What happened in Aden does not deal with the temporal agitation that the Southern grievance discourse evokes. This time, the oppressor faces a new resurgence of local and regional conflicts that have not yet fully taken root. Calling the southern people oppressed will not provide sufficient and adequate solutions to the general crisis, although it raises the voice of the oppressed who have been crushed by exclusion, abolition, and the confiscation of rights for a quarter of a century. We in Yemen need some time to take a deep breath and think deeply about where we are, and unfortunately the enemy does not allow us to do so.
In my opinion, the federal civil state will remain the political and regulatory framework for making equal citizenship possible, preventing further disintegration and guaranteeing rights and liberties. Inspired by human experience, this is the best method of distributing power and wealth.
The fall of the Yemeni federal state project, which we agreed on in form and content at the National Dialogue Conference, or the replacement of legitimacy by force with any illegitimate elections and ballot boxes, will change the course of events and wars in our country and encourage our enemy. The elements and forces of conflict on the ground will lose their arguments. The international community will press for solutions that will not end the coup, as much as they lead to reconciliation with it. This world is governed by laws and regulations, not by our will, even if this sometimes seems fair.

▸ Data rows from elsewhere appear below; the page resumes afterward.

NbS2I2 (C2/m, #12), temperature: 300 by Boltzmann equation in PET-MAD, on a structure that the potential relaxed and DFT didn't -> mean phonon thermal conductivity κ_ph at room temperature from the Peierls-Boltzmann equation with a learned interatomic potential 2.40 W/(m K), phonon thermal conductivity in the direction of highest conductivity at room temperature from Boltzmann transport calculations with an ML potential 4.00 W/(m K), lowest principal lattice thermal conductivity (LTC) at room temperature from a phonon BTE calculation with a machine learning potential (MLP) 0.37 W/(m K), ratio of κ_L along the most conductive direction to that along the least conductive at room temperature (Boltzmann transport, ML interatomic potential) 10.93, directionally averaged lattice thermal conductivity κ_L of the isotopically pure crystal at room temperature from the phonon BTE with an ML potential 2.40 W/(m K), MLIP-BTE average phonon linewidth normalized by frequency at room temperature 1.8 %
Fr3CuSi4 (Pmmn), temperature: 300 by Boltzmann equation in PET-MAD, on a structure that the potential relaxed and DFT didn't -> mean phonon thermal conductivity κ_ph at room temperature from the Peierls-Boltzmann equation with a learned interatomic potential 0.54 W/(m K), phonon thermal conductivity in the direction of highest conductivity at room temperature from Boltzmann transport calculations with an ML potential 1.17 W/(m K), lowest principal lattice thermal conductivity (LTC) at room temperature from a phonon BTE calculation with a machine learning potential (MLP) 0.21 W/(m K), ratio of κ_L along the most conductive direction to that along the least conductive at room temperature (Boltzmann transport, ML interatomic potential) 5.58, directionally averaged lattice thermal conductivity κ_L of the isotopically pure crystal at room temperature from the phonon BTE with an ML potential 0.55 W/(m K), MLIP-BTE average phonon linewidth normalized by frequency at room temperature 5.0 %
NaYO2 (R-3m, #166), temperature: 300 by Boltzmann equation in PET-MAD, on a structure that the potential relaxed and DFT didn't -> mean phonon thermal conductivity κ_ph at room temperature from the Peierls-Boltzmann equation with a learned interatomic potential 6.95 W/(m K), phonon thermal conductivity in the direction of highest conductivity at room temperature from Boltzmann transport calculations with an ML potential 8.82 W/(m K), lowest principal lattice thermal conductivity (LTC) at room temperature from a phonon BTE calculation with a machine learning potential (MLP) 3.20 W/(m K), ratio of κ_L along the most conductive direction to that along the least conductive at room temperature (Boltzmann transport, ML interatomic potential) 2.75, directionally averaged lattice thermal conductivity κ_L of the isotopically pure crystal at room temperature from the phonon BTE with an ML potential 6.95 W/(m K), MLIP-BTE average phonon linewidth normalized by frequency at room temperature 2.7 %
SrCo2PtO6 (C2/m, #12), temperature: 300 by Boltzmann equation in PET-OMat, on a structure that the potential relaxed and DFT didn't -> mean phonon thermal conductivity κ_ph at room temperature from the Peierls-Boltzmann equation with a learned interatomic potential 13.42 W/(m K), phonon thermal conductivity in the direction of highest conductivity at room temperature from Boltzmann transport calculations with an ML potential 20.07 W/(m K), lowest principal lattice thermal conductivity (LTC) at room temperature from a phonon BTE calculation with a machine learning potential (MLP) 3.82 W/(m K), ratio of κ_L along the most conductive direction to that along the least conductive at room temperature (Boltzmann transport, ML interatomic potential) 5.26, directionally averaged lattice thermal conductivity κ_L of the isotopically pure crystal at room temperature from the phonon BTE with an ML potential 13.49 W/(m K), MLIP-BTE average phonon linewidth normalized by frequency at room temperature 0.8 %
LuCo3O6 (Cmcm, #63), temperature: 300 by Boltzmann equation in PET-MAD, on a structure that the potential relaxed and DFT didn't -> mean phonon thermal conductivity κ_ph at room temperature from the Peierls-Boltzmann equation with a learned interatomic potential 31.27 W/(m K), phonon thermal conductivity in the direction of highest conductivity at room temperature from Boltzmann transport calculations with an ML potential 43.55 W/(m K), lowest principal lattice thermal conductivity (LTC) at room temperature from a phonon BTE calculation with a machine learning potential (MLP) 12.83 W/(m K), ratio of κ_L along the most conductive direction to that along the least conductive at room temperature (Boltzmann transport, ML interatomic potential) 3.39, directionally averaged lattice thermal conductivity κ_L of the isotopically pure crystal at room temperature from the phonon BTE with an ML potential 31.30 W/(m K), MLIP-BTE average phonon linewidth normalized by frequency at room temperature 0.6 %
CaPtRh2O6 (Cmcm, #63), temperature: 300 by Boltzmann equation in PET-MAD, on a structure that the potential relaxed and DFT didn't -> mean phonon thermal conductivity κ_ph at room temperature from the Peierls-Boltzmann equation with a learned interatomic potential 24.49 W/(m K), phonon thermal conductivity in the direction of highest conductivity at room temperature from Boltzmann transport calculations with an ML potential 37.21 W/(m K), lowest principal lattice thermal conductivity (LTC) at room temperature from a phonon BTE calculation with a machine learning potential (MLP) 4.94 W/(m K), ratio of κ_L along the most conductive direction to that along the least conductive at room temperature (Boltzmann transport, ML interatomic potential) 7.54, directionally averaged lattice thermal conductivity κ_L of the isotopically pure crystal at room temperature from the phonon BTE with an ML potential 24.71 W/(m K), MLIP-BTE average phonon linewidth normalized by frequency at room temperature 0.7 %
CoBO3 (R-3c, #167), temperature: 300 by Boltzmann equation in PET-OMat, on a structure that the potential relaxed and DFT didn't -> mean phonon thermal conductivity κ_ph at room temperature from the Peierls-Boltzmann equation with a learned interatomic potential 49.18 W/(m K), phonon thermal conductivity in the direction of highest conductivity at room temperature from Boltzmann transport calculations with an ML potential 49.23 W/(m K), lowest principal lattice thermal conductivity (LTC) at room temperature from a phonon BTE calculation with a machine learning potential (MLP) 49.08 W/(m K), ratio of κ_L along the most conductive direction to that along the least conductive at room temperature (Boltzmann transport, ML interatomic potential) 1.00, directionally averaged lattice thermal conductivity κ_L of the isotopically pure crystal at room temperature from the phonon BTE with an ML potential 49.57 W/(m K), MLIP-BTE average phonon linewidth normalized by frequency at room temperature 0.7 %
CaCd2P2 (P-3m1, #164), temperature: 300 by Boltzmann equation in PET-MAD, on a structure that the potential relaxed and DFT didn't -> mean phonon thermal conductivity κ_ph at room temperature from the Peierls-Boltzmann equation with a learned interatomic potential 3.55 W/(m K), phonon thermal conductivity in the direction of highest conductivity at room temperature from Boltzmann transport calculations with an ML potential 3.66 W/(m K), lowest principal lattice thermal conductivity (LTC) at room temperature from a phonon BTE calculation with a machine learning potential (MLP) 3.34 W/(m K), ratio of κ_L along the most conductive direction to that along the least conductive at room temperature (Boltzmann transport, ML interatomic potential) 1.10, directionally averaged lattice thermal conductivity κ_L of the isotopically pure crystal at room temperature from the phonon BTE with an ML potential 3.61 W/(m K), MLIP-BTE average phonon linewidth normalized by frequency at room temperature 2.2 %
Na2TiN2 (C2/c, #15), temperature: 300 by Boltzmann equation in PET-MAD (on a structure that the potential relaxed and DFT didn't) -> mean phonon thermal conductivity κ_ph at room temperature from the Peierls-Boltzmann equation with a learned interatomic potential 6.40 W/(m K), phonon thermal conductivity in the direction of highest conductivity at room temperature from Boltzmann transport calculations with an ML potential 11.90 W/(m K), lowest principal lattice thermal conductivity (LTC) at room temperature from a phonon BTE calculation with a machine learning potential (MLP) 3.60 W/(m K), ratio of κ_L along the most conductive direction to that along the least conductive at room temperature (Boltzmann transport, ML interatomic potential) 3.28, directionally averaged lattice thermal conductivity κ_L of the isotopically pure crystal at room temperature from the phonon BTE with an ML potential 6.60 W/(m K), MLIP-BTE average phonon linewidth normalized by frequency at room temperature 2.6 %
SrLa2O4 (R-3m, #166), temperature: 300 by Boltzmann equation in PET-MAD, on a structure that the potential relaxed and DFT didn't -> mean phonon thermal conductivity κ_ph at room temperature from the Peierls-Boltzmann equation with a learned interatomic potential 3.93 W/(m K), phonon thermal conductivity in the direction of highest conductivity at room temperature from Boltzmann transport calculations with an ML potential 4.41 W/(m K), lowest principal lattice thermal conductivity (LTC) at room temperature from a phonon BTE calculation with a machine learning potential (MLP) 2.97 W/(m K), ratio of κ_L along the most conductive direction to that along the least conductive at room temperature (Boltzmann transport, ML interatomic potential) 1.49, directionally averaged lattice thermal conductivity κ_L of the isotopically pure crystal at room temperature from the phonon BTE with an ML potential 3.93 W/(m K), MLIP-BTE average phonon linewidth normalized by frequency at room temperature 3.6 %
RbSrSb (F-43m), temperature: 300 by Boltzmann equation in PET-MAD, on a structure that the potential relaxed and DFT didn't -> mean phonon thermal conductivity κ_ph at room temperature from the Peierls-Boltzmann equation with a learned interatomic potential 1.83 W/(m K), phonon thermal conductivity in the direction of highest conductivity at room temperature from Boltzmann transport calculations with an ML potential 1.83 W/(m K), lowest principal lattice thermal conductivity (LTC) at room temperature from a phonon BTE calculation with a machine learning potential (MLP) 1.83 W/(m K), ratio of κ_L along the most conductive direction to that along the least conductive at room temperature (Boltzmann transport, ML interatomic potential) 1.00, directionally averaged lattice thermal conductivity κ_L of the isotopically pure crystal at room temperature from the phonon BTE with an ML potential 1.84 W/(m K), MLIP-BTE average phonon linewidth normalized by frequency at room temperature 3.3 %
YBO3 (R-3c, #167), temperature: 300, grain: 20 by Boltzmann equation in PET-MAD, on a structure that the potential relaxed and DFT didn't -> mean phonon thermal conductivity κ_ph at room temperature from the Peierls-Boltzmann equation with a learned interatomic potential 6.88 W/(m K), phonon thermal conductivity in the direction of highest conductivity at room temperature from Boltzmann transport calculations with an ML potential 7.27 W/(m K), lowest principal lattice thermal conductivity (LTC) at room temperature from a phonon BTE calculation with a machine learning potential (MLP) 6.69 W/(m K), ratio of κ_L along the most conductive direction to that along the least conductive at room temperature (Boltzmann transport, ML interatomic potential) 1.09, directionally averaged lattice thermal conductivity κ_L of the isotopically pure crystal at room temperature from the phonon BTE with an ML potential 6.96 W/(m K), MLIP-BTE average phonon linewidth normalized by frequency at room temperature 1.9 %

It remains to say that the brothers in the coalition and all Arabs cannot go silent as they watch the events in the liberated areas of Yemen. There are correct words that need to be said now, and if they are delayed they will not be useful tomorrow. Some aspects of the crisis in Aden can be controlled by the coalition. Aden and its crisis today, either the beginning of addressing the problems or the beginning of the defeat, will grow with the upcoming days. THe crisis will grow with tributaries that have doubled the depth of the crisis of the entire Arab nation.